How to succeed at SESOL

  • Make and maintain eye contact with your examiner.
  • Answer the question/s you are asked, not the question/s you would have liked to have been asked!
  • Time is NOT your friend — give CLEAR and CONCISE responses to the questions you are asked — avoid repetition, and deliberately talking slowly!
  • In Part 3 be prepared to DI­SCUSS the picture/s, situations or, issues/topics openly rather than adopting a fixed/closed one-sided approach (using extended/sophisticated vocabulary at Levels 4, 5 and 6).
  • Practice speaking on a given subject and recording your own voice for 1 or 2 minutes as appropriate. This should help you to be really well prepared for part 4 at all of the 6 language Levels. The use of a video recorder is an even better teaching aid.

Helpful Web sites

Whilst there are many, I would also draw your attention to four websites which will give teachers and students lots of useful insights into the exams and better use of English.

City & Guilds global website
www.cityandguilds.com This may appear to be a huge website, difficult to navigate and even a little dry in style, but it does contain a lot of factual material relevant to the exams.

www.english-exam.ru This is a Russian hosted web site with around 50% of the contents in English, it is more lively and relevant to Russian students and may encourage them to venture into more language work. It is certainly more helpful to parents who need to understand more about what the child is studying. Students can also contribute to the site.

www.cityandguildsenglish.com This is a part of City & Guilds global website specifically designed to assist students and teachers with the use of English and preparation for English exams. This site is especially useful as it contains teacher development material. This helps the profession teacher understand more about the 4 criteria of “Accuracy”, “Range”, “Pronunciation” and “Writing”.

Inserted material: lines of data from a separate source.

Machine-learning estimates for known or invented materials:

We ran ML-r2SCAN+rVV10 with HSE06 band edges on a film of SiO$_{2}$(101) [P4$_{1}$2$_{1}$2] on tetragonal CuGaS$_{2}$(110) and found that its valence band lineup (film measured from the substrate) is -3.21 eV.
When a film of orthorhombic Bi$_{2}$S$_{3}$(100) on trigonal CaMg$_{2}$N$_{2}$(0001) is calculated with ML-r2SCAN+rVV10 with HSE06 band edges, the valence band lineup (film measured from the substrate) is -1.27 eV.
We ran ML-r2SCAN+rVV10 with HSE06 band edges on a film of orthorhombic CuSbS$_{2}$(001) on cubic MnSe(100) and found that its valence band lineup (film measured from the substrate) is -0.72 eV.
We ran ML-r2SCAN+rVV10 with HSE06 band edges on a film of trigonal ZrSe$_{2}$(0001) on tetragonal AlInAs$_{2}$(100) [zincblende (110)] and found that its valence band lineup (film measured from the substrate) is -0.36 eV.
When a film of SnSe(010) [Cmcm] on spinel MgIn$_{2}$S$_{4}$(100) is calculated with ML-r2SCAN+rVV10 with HSE06 band edges, the valence band lineup (film measured from the substrate) is 2.46 eV.
We ran ML-r2SCAN+rVV10 with HSE06 band edges on a film of pyrochlore La$_{2}$Zr$_{2}$O$_{7}$(110) on orthorhombic LaInO$_{3}$(100) and found that its valence band lineup (film measured from the substrate) is 0.12 eV.
When Ia-3 Gd2O3(110) on Pca21 PtGeSe(010) is calculated with ML-r2SCAN+rVV10 with HSE06 band edges (remark: 4f levels left out), the valence band lineup (film measured from the substrate) is -1.23 eV.
When an α-Mg3Sb2 (0001)/cubic Rb2PtCl6 (111) stack is calculated with ML-r2SCAN+rVV10 with HSE06 band edges, the valence band lineup (film measured from the substrate) is 2.39 eV.
We ran ML-r2SCAN+rVV10 with HSE06 band edges on a film of β-BaCu$_{4}$S$_{3}$(011) on tetragonal BaHfN$_{2}$(001), coincidence cell 2 and found that its valence band lineup (film measured from the substrate) is -0.26 eV.
When a film of cubic SrTe(100) on cubic C(100) is calculated with ML-r2SCAN+rVV10 with HSE06 band edges, the valence band lineup (film measured from the substrate) is 0.27 eV.
We ran ML-r2SCAN+rVV10 with HSE06 band edges on a film of TiO$_{2}$(100) [P4$_{2}$/mnm] on tetragonal PtS(110) and found that its valence band lineup (film measured from the substrate) is -2.35 eV.
When a film of hexagonal CdSe(10-10) on cubic CdS(110) is calculated with ML-r2SCAN+rVV10 with HSE06 band edges, the valence band lineup (film measured from the substrate) is 0.49 eV.
When a film of orthorhombic Sr$_{3}$Sn$_{2}$O$_{7}$(100) on orthorhombic SrN$_{6}$(011) is calculated with ML-r2SCAN+rVV10 with HSE06 band edges, the valence band lineup (film measured from the substrate) is 0.64 eV.
When a film of orthorhombic InS(100) on tetragonal BaTiO$_{3}$(110) is calculated with ML-r2SCAN+rVV10 with HSE06 band edges, the valence band lineup (film measured from the substrate) is 0.87 eV.
We ran ML-r2SCAN+rVV10 with HSE06 band edges on Pn-3m Cu2O(111) on P21/m ZrS3(001) and found that its valence band lineup (film measured from the substrate) is 0.82 eV.
When a film of rock-salt MgO(100) on rhombohedral RbNdO$_{2}$(10-14) is calculated with ML-r2SCAN+rVV10 with HSE06 band edges (remark: 4f levels left out), the valence band lineup (film measured from the substrate) is -0.34 eV.
We ran ML-r2SCAN+rVV10 with HSE06 band edges on a film of orthorhombic Na$_{2}$S$_{5}$(110) on rocksaline MgMoN$_{2}$(10-10) and found that its valence band lineup (film measured from the substrate) is -1.95 eV.
When a film of tetragonal Bi$_{2}$OS$_{2}$(001) on orthorhombic FeSe$_{2}$(010) is calculated with ML-r2SCAN+rVV10 with HSE06 band edges, the valence band lineup (film measured from the substrate) is -0.42 eV.
We ran ML-r2SCAN+rVV10 with HSE06 band edges on P-3m1 MgI2(0001) on Pm-3m LaAlO3(100) and found that its valence band lineup (film measured from the substrate) is -0.49 eV.
When Cmcm Ta3N5(023) on Fm-3m CaF2(111) is calculated with ML-r2SCAN+rVV10 with HSE06 band edges, the valence band lineup (film measured from the substrate) is 4.57 eV.
We ran ML-r2SCAN+rVV10 with HSE06 band edges on a film of cubic PbTe(111) on cubic SrS(100) and found that its valence band lineup (film measured from the substrate) is 1.54 eV.
We ran ML-r2SCAN+rVV10 with HSE06 band edges on a film of monoclinic LuNbO$_{4}$(010) on tetragonal CdZnTe$_{2}$(112) [zincblende (110)] and found that its valence band lineup (film measured from the substrate) is -3.35 eV.
When a trigonal HfS2 (0001)/tetragonal Cu2ZnGeS4 (103) heterostructure is calculated with ML-r2SCAN+rVV10 with HSE06 band edges, the valence band lineup (film measured from the substrate) is -0.82 eV.
We ran ML-r2SCAN+rVV10 with HSE06 band edges on a film of trigonal CaMg$_{2}$As$_{2}$(0001) on tetragonal SrMoO$_{4}$(001) and found that its valence band lineup (film measured from the substrate) is 4.57 eV.
When C2221 BaNb2O6(021) on Fd-3m Si(100) is calculated with ML-r2SCAN+rVV10 with HSE06 band edges, the valence band lineup (film measured from the substrate) is -3.58 eV.
When a film of tetragonal Ba$_{2}$SnO$_{4}$(001) on hexagonal GaS(0001) is calculated with ML-r2SCAN+rVV10 with HSE06 band edges, the valence band lineup (film measured from the substrate) is 0.87 eV.
When a film of cubic BaF$_{2}$(110) on rhombohedral KDyS$_{2}$(10-14) is calculated with ML-r2SCAN+rVV10 with HSE06 band edges (remark: 4f levels left out), the valence band lineup (film measured from the substrate) is -4.69 eV.
When a film of monoclinic Ta$_{2}$O$_{5}$(100) on 2H-AgAlO$_{2}$(10-10) is calculated with ML-r2SCAN+rVV10 with HSE06 band edges, the valence band lineup (film measured from the substrate) is -1.50 eV.
We ran ML-r2SCAN+rVV10 with HSE06 band edges on P21/m PbTi3O7(100) on P312 SrGeTeO6(11-20), fit 2 and found that its valence band lineup (film measured from the substrate) is 2.17 eV.
When a film of hexagonal CdS(10-10) on post-perovskite CaPtO$_{3}$(110) is calculated with ML-r2SCAN+rVV10 with HSE06 band edges, the valence band lineup (film measured from the substrate) is -0.55 eV.
When a film of cubic K$_{2}$Pt(110) on chalcopyrite MgGeAs$_{2}$(110), coincidence cell 3 is calculated with ML-r2SCAN+rVV10 with HSE06 band edges, the valence band lineup (film measured from the substrate) is -0.57 eV.
We ran ML-r2SCAN+rVV10 with HSE06 band edges on Fddd InOF(100) on Pmn21 AgCd2GaS4(100) and found that its valence band lineup (film measured from the substrate) is -2.12 eV.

Predictions of a model fitted to DFT for materials that may not exist (not simulated directly)

According to ML-r²SCAN+D3, a-Ge7As30Te48Se15 (at.%) (remark: a learned potential made the glass) has a formation energy per atom of 0.1 eV/atom. At the ML-r2SCAN meta-GGA level, a-Si0.67Ta0.33O1.92N0.17 (remark: a learned potential made the glass) shows a formation energy per atom of -2.7 eV/atom. At the ML-r2SCAN meta-GGA level, a-La0.46Si0.41Y0.07Sr0.06O1.32N0.23 (remark: a learned potential made the glass) shows a formation energy per atom of -3.1 eV/atom. At the ML-r²SCAN+D3 level, a-Ge24Si9Te41Se26 (at.%) (remark: a learned potential made the glass) shows a formation energy per atom of -0.1 eV/atom. According to ML-r2SCAN meta-GGA, a-SiO2–La2O3–TiO2 (65.9 mol% SiO2, 22 mol% La2O3, 12.2 mol% TiO2) (remark: a learned potential made the glass) has a formation energy per atom of -3.3 eV/atom. According to ML-r2SCAN meta-GGA, amorphous Al36Mg34As19La11 oxide (remark: a learned potential made the glass) has a formation energy per atom of -2.9 eV/atom. At the ML-r2SCAN meta-GGA level, a-Y0.46Si0.32Al0.17Ti0.05O1.03N0.44 (remark: a learned potential made the glass) shows a formation energy per atom of -2.8 eV/atom. At the ML-r²SCAN+D3 level, amorphous As29Ga11Ge10Se50 (remark: a learned potential made the glass) shows a formation energy per atom of -0.2 eV/atom. According to ML-r2SCAN meta-GGA, amorphous Si68Y32 oxynitride with 5% N (remark: a learned potential made the glass) has a formation energy per atom of -3.1 eV/atom. According to ML-r2SCAN meta-GGA, amorphous Ag63Ge37 oxynitride with 25% N (remark: a learned potential made the glass) has a formation energy per atom of -1.2 eV/atom. At the ML-r2SCAN meta-GGA level, amorphous Ga65Y25Mg10 oxide (remark: a learned potential made the glass) shows a formation energy per atom of -2.7 eV/atom. At the ML-r2SCAN meta-GGA level, a-Si0.75Ca0.13Sc0.12O1.04N0.51 (remark: a learned potential made the glass) shows a formation energy per atom of -2.4 eV/atom. According to ML-r²SCAN+D3, amorphous As48Ga8Se22Te22 (remark: a learned potential made the glass) has a formation energy per atom of 0.0 eV/atom. According to ML-r2SCAN meta-GGA, a-Ga0.52Mg0.36Sc0.12O0.91N0.27 (remark: a learned potential made the glass) has a formation energy per atom of -2.1 eV/atom. According to ML-r2SCAN meta-GGA, a-La2O3–SiO2–Al2O3 (28.8 mol% La2O3, 56.1 mol% SiO2, 15.1 mol% Al2O3) (remark: a learned potential made the glass) has a formation energy per atom of -3.3 eV/atom. At the ML-r²SCAN+D3 level, a-Ge19Si6As25Se28S22 (at.%) (remark: a learned potential made the glass) shows a formation energy per atom of -0.2 eV/atom. At the ML-r2SCAN meta-GGA level, amorphous Si50Mg31Nb19 oxynitride with 20% N (remark: a learned potential made the glass) shows a formation energy per atom of -2.5 eV/atom. According to ML-r2SCAN meta-GGA, a-Al2O3–La2O3–MgO–SiO2 (45.9 mol% Al2O3, 18 mol% La2O3, 23 mol% MgO, 13.1 mol% SiO2) (remark: a learned potential made the glass) has a formation energy per atom of -3.2 eV/atom. According to ML-r2SCAN meta-GGA, amorphous Au61Ti27Si12 oxide (remark: a learned potential made the glass) has a formation energy per atom of -1.9 eV/atom. According to ML-r²SCAN+D3, a-As26Te60S14 (at.%) (remark: a learned potential made the glass) has a formation energy per atom of 0.1 eV/atom. At the ML-r²SCAN+D3 level, a-Ge11Si13Sb27S49 (at.%) (remark: a learned potential made the glass) shows a formation energy per atom of -0.3 eV/atom. At the ML-r²SCAN+D3 level, a-Ga22Ge21S57 (at.%) (remark: a learned potential made the glass) shows a formation energy per atom of -0.5 eV/atom. At the ML-r²SCAN+D3 level, a-Ge27Si10As26Se37 (at.%) (remark: a learned potential made the glass) shows a formation energy per atom of -0.1 eV/atom. At the ML-r²SCAN+D3 level, a-Ga11Ge22As15Se52 (at.%) (remark: a learned potential made the glass) shows a formation energy per atom of -0.2 eV/atom. According to ML-r2SCAN meta-GGA, a-SiO2–Al2O3–La2O3 (91.9 mol% SiO2, 6.5 mol% Al2O3, 1.6 mol% La2O3) (remark: a learned potential made the glass) has a formation energy per atom of -3.0 eV/atom. At the ML-r²SCAN+D3 level, amorphous S29Sb22Ni5Te38Se6 (remark: a learned potential made the glass) shows a formation energy per atom of -0.1 eV/atom. According to ML-r2SCAN meta-GGA, a-SiO2–Sc2O3 (95.3 mol% SiO2, 4.7 mol% Sc2O3) (remark: a learned potential made the glass) has a formation energy per atom of -3.0 eV/atom. At the ML-r²SCAN+D3 level, amorphous As25Te27S48 (remark: a learned potential made the glass) shows a formation energy per atom of 0.0 eV/atom. According to ML-r²SCAN+D3, a-Ge6Si5As30S59 (at.%) (remark: a learned potential made the glass) has a formation energy per atom of -0.2 eV/atom. According to ML-r2SCAN meta-GGA, amorphous Si56La23Ti13Ta8 oxide (remark: a learned potential made the glass) has a formation energy per atom of -3.1 eV/atom. According to ML-r²SCAN+D3, a-Ge22Si8Te46Se24 (at.%) (remark: a learned potential made the glass) has a formation energy per atom of -0.1 eV/atom. At the ML-r2SCAN meta-GGA level, a-SiO2–Al2O3–TiO2–Sc2O3 (69.4 mol% SiO2, 10.4 mol% Al2O3, 15 mol% TiO2, 5.2 mol% Sc2O3) (remark: a learned potential made the glass) shows a formation energy per atom of -3.0 eV/atom.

# Predictions of a model fitted to DFT (not calculations)

Cs6Ta2TeO12 [Pm]
functional: ML-r²SCAN+rVV10
effective mass of a hole (m*$_{h}$): 14.4 m₀

I$\bar{4}$2d CuInSe$_{2}$ (101)/Fm$\bar{3}$m RbBr (100) stack
functional: ML-r²SCAN+rVV10
remark: this method failed a lab check
work of separation: 0.21 J/m²

Ba21InSi14P29 [I-4]
functional: ML-HSE06
predicted band-gap energy: 1.15 eV

monoclinic LaSnP$_{3}$ [No. 14], (010) slab, from the bulk band edges
functional: ML-HSE06
VBM depth below vacuum: 4.42 eV

interface between Pd (001) and N-ended Ta$_{2}$N (11$\bar{2}$1)
functional: ML-r²SCAN+rVV10
remark: this method failed a lab check
work of separation: 3.17 J/m²

amorphous Ta52Al30Si18 oxide
functional: ML-r2SCAN
remark: a learned potential made the glass
formation energy E$_{f}$: -2.98 eV atom⁻¹

AuZn2Bi [P4/mmm], (113) surface
functional: ML-r²SCAN+rVV10
electron work function: 4.30 eV

rhombohedral BaCo [No. 166], (10$\bar{1}$4) slab
functional: an ML model of the study of adsorption in HSE06+D4 (starting from r²SCAN's structures)
ΔE_H* (HSE06+D4): -0.67 eV

Nd5Ag2Bi [I4/mcm]
functional: ML-r2SCAN
E$_{form}$: -0.44 eV atom⁻¹

In$_{0.125}$Ga$_{0.875}$As$_{0.8125}$P$_{0.1875}$/GaP$_{0.8125}$As$_{0.1875}$ heterojunction, pseudomorphic on In$_{0.75}$Al$_{0.25}$P(001)
functional: ML-HSE06 with spin–orbit coupling
remark: this method failed a lab check
conduction band step from In$_{0.125}$Ga$_{0.875}$As$_{0.8125}$P$_{0.1875}$ to GaAs$_{0.1875}$P$_{0.8125}$: 0.19 eV

P21/c La2Si2O7(011) on P-43m Cu3TaTe4(110)
functional: ML-r²SCAN+rVV10 with HSE06 band edges
valence band step from Cu$_{3}$TaTe$_{4}$ to La$_{2}$Si$_{2}$O$_{7}$: -2.18 eV

orthorhombic EuLuCuS$_{3}$ [No. 63], (111) slab
functional: ML-r²SCAN+rVV10
surface energy: 0.85 J/m²

tetragonal Ba$_{6}$Cu$_{3}$Br$_{4}$O$_{6}$F$_{2}$ [No. 139]
functional: ML-PBEsol+U
static dielectric constant κ: 15.0

tetragonal Ba$_{2}$SrZn$_{6}$In$_{3}$Ag$_{3}$ [No. 139]
functional: ML-PBEsol
predicted band-gap energy: 0.00 eV

4H-SiC (0001)/YGa$_{6}$ interface
functional: ML-r²SCAN with HSE06 band edges
remark: this method failed a lab check
electron barrier height: 1.16 eV

amorphous Y76Si24 oxide
functional: ML-r2SCAN
remark: a learned potential made the glass
low-frequency dielectric constant: 15.1

orthorhombic Tl$_{2}$MgTe$_{2}$ [No. 72]
functional: ML-r²SCAN+rVV10
conduction-band effective mass: 0.35 m₀

hexagonal ordered Y$_{5}$Ge$_{1.5}$Si$_{1.5}$ [No. 189], (11$\bar{2}$0) slab
functional: ML-r2SCAN
surface energy: 1.30 J/m²

monoclinic Pb$_{4}$Se$_{3}$SN$_{8}$ [No. 4]
functional: ML-r²SCAN+rVV10
effective mass of a hole (m*$_{h}$): 1.27 m₀

tetragonal Cs$_{5}$MnSi$_{2}$Ag$_{4}$Se$_{10}$ [No. 113], (111) slab
functional: ML-r²SCAN+rVV10
surface energy: 0.35 J/m²

CsLi2TaSi4O12 [P-1]
functional: ML-r²SCAN0
remark: without LO-TO splitting
maximum zone-center phonon frequency (no LO-TO splitting): 1193 cm⁻¹

orthorhombic Fe$_{4}$Al$_{3}$Y [No. 51]
functional: ML-HSE06
predicted band-gap energy: 0.00 eV

crystalline Sr$_{3}$Y–amorphous Al$_{2}$O$_{3}$ interface
functional: ML-r2SCAN
remark: a learned potential made the glass
work of adhesion W$_{ad}$ for rigid separation: 3.13 J/m²

tetragonal MgFe$_{2}$Rh$_{4}$In [No. 123]
functional: ML-r2SCAN
bulk modulus K: 186 GPa

orthorhombic Ta$_{2}$Mn$_{4}$Bi$_{3}$Sb$_{3}$ [No. 71]
functional: ML-r2SCAN
electrical resistivity at 300 K: 89 uOhm cm

RbLaS2(10-11) (R-3m) on WN(0001) (P-6m2), fit 3
functional: ML-r²SCAN+rVV10
remark: this method failed a lab check
work of separation: 1.64 J/m²

amorphous SiN$_{0.52}$O$_{1.22}$–1L-MoTe$_{2}$ interface
functional: ML-r²SCAN with hybrid band edges
remark: a learned potential made the glass; this method failed a lab check
conduction band offset (barrier for electrons): 2.07 eV

orthorhombic Ca$_{3}$GaSb$_{3}$ [No. 64]
functional: ML-HSE06
G: 22.1 GPa

Tb3TmGa2O9 [No. 2]
functional: ML-HSE06, on the structure from r²SCAN
ε$_{∞}$ (HSE06): 3.82

Fm-3m Cu(110) on P-1 Ca2V2O7(101)
functional: ML-r²SCAN+rVV10 with HSE06 band edges
remark: this method failed a lab check
electron barrier height: 0.60 eV

Hf$_{0.57}$La$_{0.24}$Sr$_{0.19}$O$_{1.69}$ glass
functional: ML-r²SCAN+rVV10
remark: a learned potential made the glass
ΔE$_{f}$: -3.69 eV atom⁻¹

1L-SnSe/Sn (101) interface
functional: ML-r²SCAN+rVV10
work of adhesion W$_{adh}$ for rigid separation: 0.54 J/m²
Compound & Method & Remark & V_th shift [V] \\
\hline
amorphous SiO2/HfO2 with an oxide layer of 50% B and 50% In & ML-r2SCAN & a learned potential made the glass; this method failed a lab check; the HfO2 is largely crystalline & -0.122 \\
amorphous SiO₂–HfO₂ dielectric stack incorporating a layer of Lu–Ti–O with cation fractions of 50% Lu and 50% Ti & ML-r2SCAN & a learned potential made the glass; this method failed a lab check; the HfO2 is largely crystalline & -0.091 \\
amorphous SiO2/HfO2 with an oxide layer of 75% V and 25% Tc & ML-r2SCAN & a learned potential made the glass; this method failed a lab check; the HfO2 is largely crystalline & -0.234 \\
amorphous SiO₂–HfO₂ dielectric stack incorporating a layer of B–La–O with cation fractions of 50% B and 50% La & ML-r2SCAN & a learned potential made the glass; this method failed a lab check; the HfO2 is largely crystalline & -0.466 \\
amorphous SiO₂–HfO₂ dielectric stack incorporating a layer of Dy–Pr–O with cation fractions of 75% Dy and 25% Pr & ML-r2SCAN & a learned potential made the glass; this method failed a lab check; the HfO2 is largely crystalline & -0.449 \\
amorphous SiO2/HfO2 with an oxide layer of 75% Al and 25% Bi & ML-r2SCAN & a learned potential made the glass; this method failed a lab check; the HfO2 is largely crystalline & -0.133 \\
amorphous SiO₂–HfO₂ dielectric stack incorporating a layer of Gd–Y–O with cation fractions of 50% Gd and 50% Y & ML-r2SCAN & a learned potential made the glass; this method failed a lab check; the HfO2 is largely crystalline & -0.425 \\
amorphous SiO₂–HfO₂ dielectric stack incorporating a layer of Sc–Ta–O with cation fractions of 50% Sc and 50% Ta & ML-r2SCAN & a learned potential made the glass; this method failed a lab check; the HfO2 is largely crystalline & -0.094 \\
amorphous SiO₂–HfO₂ dielectric stack incorporating a layer of Tm–C–O with cation fractions of 75% Tm and 25% C & ML-r2SCAN & a learned potential made the glass; this method failed a lab check; the HfO2 is largely crystalline & -0.292 \\
amorphous SiO₂–HfO₂ dielectric stack incorporating a layer of Mg–Sm–O with cation fractions of 50% Mg and 50% Sm & ML-r2SCAN & a learned potential made the glass; this method failed a lab check; the HfO2 is largely crystalline & -0.430 \\
amorphous SiO₂–HfO₂ dielectric stack incorporating a layer of Sc–Gd–O with cation fractions of 50% Sc and 50% Gd & ML-r2SCAN & a learned potential made the glass; this method failed a lab check; the HfO2 is largely crystalline & -0.294 \\
amorphous SiO₂–HfO₂ dielectric stack incorporating a layer of Te–Sc–O with cation fractions of 75% Te and 25% Sc & ML-r2SCAN & a learned potential made the glass; this method failed a lab check; the HfO2 is largely crystalline & -0.703 \\
amorphous SiO₂–HfO₂ dielectric stack incorporating a layer of Po–Ta–O with cation fractions of 75% Po and 25% Ta & ML-r2SCAN & a learned potential made the glass; this method failed a lab check; the HfO2 is largely crystalline & -0.865 \\
amorphous SiO₂–HfO₂ dielectric stack incorporating a layer of Nd–Bi–O with cation fractions of 75% Nd and 25% Bi & ML-r2SCAN & a learned potential made the glass; this method failed a lab check; the HfO2 is largely crystalline & -0.657 \\
amorphous SiO2/HfO2 with an oxide layer of Sr & ML-r2SCAN & a learned potential made the glass; this method failed a lab check; the HfO2 is largely crystalline & -1.148 \\
amorphous SiO2/HfO2 with an oxide layer of 75% Nb and 25% Yb & ML-r2SCAN & a learned potential made the glass; this method failed a lab check; the HfO2 is largely crystalline & -0.125 \\
amorphous SiO2/HfO2 with an oxide layer of 75% Ge and 25% Na & ML-r2SCAN & a learned potential made the glass; this method failed a lab check; the HfO2 is largely crystalline & -0.555 \\
amorphous SiO₂–HfO₂ dielectric stack incorporating a layer of W–Lu–O with cation fractions of 50% W and 50% Lu & ML-r2SCAN & a learned potential made the glass; this method failed a lab check; the HfO2 is largely crystalline & -0.083 \\
amorphous SiO2/HfO2 with an oxide layer of 50% Cs and 50% W & ML-r2SCAN & a learned potential made the glass; this method failed a lab check; the HfO2 is largely crystalline & -1.230 \\
amorphous SiO2/HfO2 with an oxide layer of 50% Be and 50% Mg, at 10.9×10¹⁴ cations/cm² & ML-r2SCAN & a learned potential made the glass; this method failed a lab check; the HfO2 is largely crystalline & -0.148 \\
amorphous SiO₂–HfO₂ dielectric stack incorporating a layer of Sm–Ta–O with cation fractions of 75% Sm and 25% Ta & ML-r2SCAN & a learned potential made the glass; this method failed a lab check; the HfO2 is largely crystalline & -0.357 \\
amorphous SiO2/HfO2 with an oxide layer of 50% V and 50% Y & ML-r2SCAN & a learned potential made the glass; this method failed a lab check; the HfO2 is largely crystalline & -0.237 \\
amorphous SiO₂–HfO₂ dielectric stack incorporating a layer of Sr–V–O with cation fractions of 50% Sr and 50% V & ML-r2SCAN & a learned potential made the glass; this method failed a lab check; the HfO2 is largely crystalline & -0.622 \\
amorphous SiO2/HfO2 with an oxide layer of 50% Sm and 50% Ce & ML-r2SCAN & a learned potential made the glass; this method failed a lab check; the HfO2 is largely crystalline & -0.479 \\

www.bbc.co.uk You will find any number of short video clips for example on almost any topic of current interest. These will be of greatest use for higher level candidates, but you will also find English language learning materials for lower level candidates too.

How to become an International English Language examination centre for City & Guilds

We have exam centres all over Russia, from Moscow State University to state schools, from private universities to private schools, and also several major international and Russian companies. To find out more contact andrew.bayley@cityandguilds.com

Teachers some thoughts to ponder

  • You are in the communication business! Should language teaching be didactic?
  • Grammar is the bone structure or skeleton for the “skin” of language communication. Do you see the skeleton or the skin of a person you talk to?
  • Do you need perfect grammar in order to communicate? Does every nationality make common mistakes with grammar which do not affect communication?
  • How old should a person be to start to learn a second language. Any answer above 2 or 3 is correct!
  • How many English people in 1,000 know what a phrasal verb is? The answer will probably be less than 10, — even though we use them all the time.